On December 19, 1963, Martin Luther King gave an unusual speech at Western Michigan University. He said: “Modern psychology has a word that is probably used more than any other word in modern psychology. It is the word “maladjusted.” This word is the ringing cry to modern child psychology. Certainly, we all want to avoid the maladjusted life – we all want the well-adjusted life in order to avoid neurosis and schizophrenic personalities. But I say to you, my friends, there are certain things in our nation and in the world which I am proud to be maladjusted. I say very honestly that I never intend to become adjusted to segregation and discrimination. I never intend to become adjusted to religious bigotry…  In other words, I’m convinced that there is need for a new organization in our world: the International Association for the Advancement of Creative Maladjustment…”

The APA Dictionary of Psychology defines “maladjustment” as the inability to maintain effective relationships, function successfully in various domains, or cope with difficulties and stresses. But in Dr. King’s brilliant twisting of the term, “maladjusted” is no longer a term for emotional instability, but rather a description of those who actively refuse to mindlessly adopt the views and mores of the majority! To be “maladjusted” means that you have deeply held convictions and the strength of character to swim against the tide!

This week, the people of Israel are celebrating the holiday of Sukkot, also known as the Feast of Tabernacles, when we leave our homes and dwell in booths:

“You shall live in booths for seven days; all citizens in Israel shall live in booths, in order that future generations may know that I made the children of Israel live in booths when I brought them out of the land of Egypt, I Hashem your God.” (Leviticus 23:42-43)

What is the goal of this holiday? I believe that God commanded us to observe Sukkot to ensure that we remain “maladjusted!”

Life has a way of putting us to sleep. I don’t mean that literally (though I often wish I could crawl back into bed!), but rather figuratively; the day to day busyness of work and family life keep our minds occupied and focused on simply getting through each day. When we finally have a few minutes of free time, whether early in the morning or late at night, it’s only natural to want to do what the great majority of normal Americans do – have a leisurely cup of coffee, watch some TV or read a novel, and just relax.

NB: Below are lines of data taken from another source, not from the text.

Relaxed structures: NiSe6Br2

In NiSe6Br2, a fraction x of the Br atoms was replaced by I. Every composition used one cell of 9 atoms with 2 of these sites, and the atoms and the lattice relaxed.

NiSe6Br2 (P-1), relaxed in LDA (VASP):
{"group": "P-1", "cell": {"a": 4.128, "b": 7.342, "c": 7.742, "alpha": 66.53, "beta": 88.31, "gamma": 78.92}, "sites": [["Br", "2i", 0.4047, 0.8291, 0.8812], ["Ni", "1a", 0, 0, 0], ["Se", "2i", 0.0795, 0.5255, 0.7673], ["Se", "2i", 0.1448, 0.735, 0.2798], ["Se", "2i", 0.2105, 0.1996, 0.4917]]}

NiSe6Br2 (P-1), relaxed in vdW-DF (SIESTA):
{"group": "P-1", "cell": {"a": 4.557, "b": 7.693, "c": 8.18, "alpha": 67.02, "beta": 88.47, "gamma": 79.03}, "sites": [["Br", "2i", 0.3816, 0.8335, 0.8827], ["Ni", "1a", 0, 0, 0], ["Se", "2i", 0.0629, 0.5276, 0.7625], ["Se", "2i", 0.1507, 0.7413, 0.2749], ["Se", "2i", 0.1872, 0.2056, 0.4931]]}

NiSe6IBr (P1), relaxed in rVV10 (our DFT code):
9
Lattice="4.426 0.0311 -0.0633 1.3008 7.5129 0.0247 0.4149 3.2504 7.4782" pbc="T T T"
Ni 4.387 0.048 -0.05
Br 2.947 1.712 0.856
Se 4.816 4.381 1.768
Se 1.701 6.47 2.067
Se 1.304 3.17 3.675
Se 4.826 7.639 3.755
Se 4.412 4.328 5.373
Se 1.315 6.412 5.667
I 3.285 9.049 6.584

NiSe6IBr (P1), relaxed in LDA (VASP):
9
Lattice="4.1536 0.0343 -0.0911 1.2291 7.2763 0.0055 0.3389 3.1386 7.2011" pbc="T T T"
Br 2.723 1.683 0.791
Se 4.455 4.21 1.638
Se 1.553 6.247 1.983
Se 1.274 3.029 3.535
Se 4.448 7.422 3.599
Se 4.124 4.204 5.114
Se 1.288 6.229 5.479
I 3.135 8.802 6.333
Ni 5.608 10.421 7.105

NiSe6IBr (P1), relaxed in vdW-DF (SIESTA):
9
Lattice="4.6063 0.0222 -0.0842 1.3358 7.6432 0.0289 0.3934 3.3153 7.6619" pbc="T T T"
Ni 4.581 0.041 -0.065
Br 3.124 1.684 0.844
Se 5.017 4.45 1.807
Se 1.767 6.613 2.106
Se 1.301 3.248 3.775
Se 5.005 7.762 3.818
Se 4.538 4.378 5.513
Se 1.297 6.55 5.793
I 3.317 9.218 6.75

NiSe6I2 (P-1), relaxed in rVV10 (our DFT code):
{"group": "P-1", "cell": {"a": 4.454, "b": 7.709, "c": 8.299, "alpha": 65.51, "beta": 87.56, "gamma": 80.4}, "sites": [["I", "2i", 0.4205, 0.8189, 0.8802], ["Ni", "1a", 0, 0, 0], ["Se", "2i", 0.0784, 0.5252, 0.7522], ["Se", "2i", 0.1413, 0.7432, 0.2735], ["Se", "2i", 0.184, 0.2097, 0.4944]]}

NiSe6I2 (P-1), relaxed in LDA (VASP):
{"group": "P-1", "cell": {"a": 4.188, "b": 7.443, "c": 7.992, "alpha": 65.73, "beta": 88.34, "gamma": 80.42}, "sites": [["I", "2i", 0.436, 0.8179, 0.8833], ["Ni", "1a", 0, 0, 0], ["Se", "2i", 0.0935, 0.5275, 0.7565], ["Se", "2i", 0.1362, 0.7402, 0.2766], ["Se", "2i", 0.2015, 0.2044, 0.4939]]}

Relaxed structures: VMo3N4

One point defect at a time was put into VMo3N4: N vacancy (next to 3 Mo and 3 V); H interstitial. The perfect cell has 32 atoms. Its lattice was held, and the atoms relaxed.

VMo3N4 (P-6m2), relaxed in r2SCAN (VASP):
{"group": "P-6m2", "cell": {"a": 2.816, "c": 11.24}, "sites": [["Mo", "1a", 0, 0, 0], ["Mo", "2g", 0, 0, 0.2567], ["N", "2h", "1/3", "2/3", 0.1218], ["N", "2i", "2/3", "1/3", 0.3858], ["V", "1b", 0, 0, 0.5]]}

VMo3N4 (P-6m2), relaxed in PBEsol (Quantum ESPRESSO):
{"group": "P-6m2", "cell": {"a": 2.797, "c": 11.128}, "sites": [["Mo", "1a", 0, 0, 0], ["Mo", "2g", 0, 0, 0.2563], ["N", "2h", "1/3", "2/3", 0.1231], ["N", "2i", "2/3", "1/3", 0.3853], ["V", "1b", 0, 0, 0.5]]}

A neutral N vacancy (next to 3 Mo and 3 V) in VMo3N4 (P-6m2), 32-atom cell, relaxed in r2SCAN (VASP):
{"group": "P3m1", "cell": {"a": 5.633, "c": 11.24}, "sites": [["Mo", "1c", "2/3", "1/3", 0.0009], ["Mo", "1c", "2/3", "1/3", 0.2594], ["Mo", "1c", "2/3", "1/3", 0.7454], ["Mo", "3d", 0.1629, 0.3259, 0.7421], ["Mo", "3d", 0.1667, 0.3334, 0.9995], ["Mo", "3d", 0.1681, 0.3361, 0.2557], ["N", "1a", 0, 0, 0.6052], ["N", "1b", "1/3", "2/3", 0.1244], ["N", "1b", "1/3", "2/3", 0.8756], ["N", "3d", 0.0005, 0.5003, 0.3858], ["N", "3d", 0.0006, 0.5003, 0.6162], ["N", "3d", 0.3321, 0.166, 0.122], ["N", "3d", 0.3339, 0.1669, 0.8778], ["V", "1c", "2/3", "1/3", 0.5019], ["V", "3d", 0.1715, 0.3431, 0.5015]]}

A neutral N vacancy (next to 3 Mo and 3 V) in VMo3N4 (P-6m2), 32-atom cell, relaxed in PBEsol (Quantum ESPRESSO):
{"group": "P3m1", "cell": {"a": 5.593, "c": 11.128}, "sites": [["Mo", "1a", 0, 0, 0.0009], ["Mo", "1a", 0, 0, 0.2588], ["Mo", "1a", 0, 0, 0.7454], ["Mo", "3d", 0.0003, 0.5001, 0.9996], ["Mo", "3d", 0.0045, 0.5023, 0.7427], ["Mo", "3d", 0.502, 0.004, 0.2551], ["N", "1b", "1/3", "2/3", 0.6068], ["N", "1c", "2/3", "1/3", 0.125], ["N", "1c", "2/3", "1/3", 0.8751], ["N", "3d", 0.1664, 0.3328, 0.8767], ["N", "3d", 0.1674, 0.3347, 0.1235], ["N", "3d", 0.334, 0.167, 0.3853], ["N", "3d", 0.3341, 0.167, 0.616], ["V", "1a", 0, 0, 0.5018], ["V", "3d", 0.5043, 0.0087, 0.5015]]}

A neutral H interstitial in VMo3N4 (P-6m2), 32-atom cell, relaxed in r2SCAN (VASP):
{"group": "P-6m2", "cell": {"a": 5.633, "c": 11.24}, "sites": [["H", "1a", 0, 0, 0], ["Mo", "1d", "1/3", "2/3", 0.5], ["Mo", "2h", "1/3", "2/3", 0.2437], ["Mo", "3k", 0.3339, 0.167, 0.5], ["Mo", "6n", 0.3302, 0.1651, 0.2439], ["N", "2g", 0, 0, 0.3784], ["N", "2i", "2/3", "1/3", 0.1151], ["N", "6n", 0.1699, 0.3399, 0.1163], ["N", "6n", 0.5003, 0.0006, 0.3784], ["V", "1c", "1/3", "2/3", 0], ["V", "3j", 0.342, 0.171, 0]]}

A neutral H interstitial in VMo3N4 (P-6m2), 32-atom cell, relaxed in PBEsol (Quantum ESPRESSO):
{"group": "P-6m2", "cell": {"a": 5.593, "c": 11.128}, "sites": [["H", "1a", 0, 0, 0], ["Mo", "1d", "1/3", "2/3", 0.5], ["Mo", "2h", "1/3", "2/3", 0.2441], ["Mo", "3k", 0.3338, 0.1669, 0.5], ["Mo", "6n", 0.3316, 0.1658, 0.2442], ["N", "2g", 0, 0, 0.3772], ["N", "2i", "2/3", "1/3", 0.1155], ["N", "6n", 0.1696, 0.3392, 0.1166], ["N", "6n", 0.5003, 0.0005, 0.3774], ["V", "1c", "1/3", "2/3", 0], ["V", "3j", 0.3419, 0.171, 0]]}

But this isn’t the way of a believer! Over and over again in the Bible, God commands us to overcome our natural selfishness, and become great and holy people! We believe that God created us and placed us in this world for a reason – that we have a higher calling. If you think about it, the entire thrust of a Bible lifestyle is to ensure that we remain maladjusted!

You’re exhausted after a long week of work and just want to relax with your family? Sorry Charlie – Godly people must open the doors of their homes to the stranger, to the orphan and the widow!

Still, the pressures of daily life make it very easy to forget our higher purpose. And so God has given us the gift of the holiday of Sukkot – to ensure that we remain maladjusted!

The holiday of Sukkot takes place in autumn; it is also known as the Chag Ha’Asif, “The Harvest Festival” of the people of Israel. After spending all summer working like a dog in the hot and sweaty fields, planting, weeding, watering and hoeing, the Israeli farmer can finally take a deep breath; he has reaped his crops, and now he can relax!  And it is at this very moment, when all the farmer wants to do is sit in his easy chair, watch a good football game and drink some beer – at this very moment, the Bible commands him to leave his home and live in a booth for seven days! It is as if God is saying: “Thou shalt be maladjusted!”

By leaving our comfortable homes for seven days, we awaken our souls; we shatter the day-to-day monotony of life and remember that God placed us here on earth for something far greater than football! In other words, we become blessedly maladjusted!

The holiday of Sukkot is also known as “Chag Simchateinu”, the “Holiday of our Joy.” For by sitting outside in temporary booths, we consciously embrace our calling – to live a life of devotion to God! And this actually brings us joy!

I wish everyone a truly joyous – and maladjusted! – holiday of Sukkot!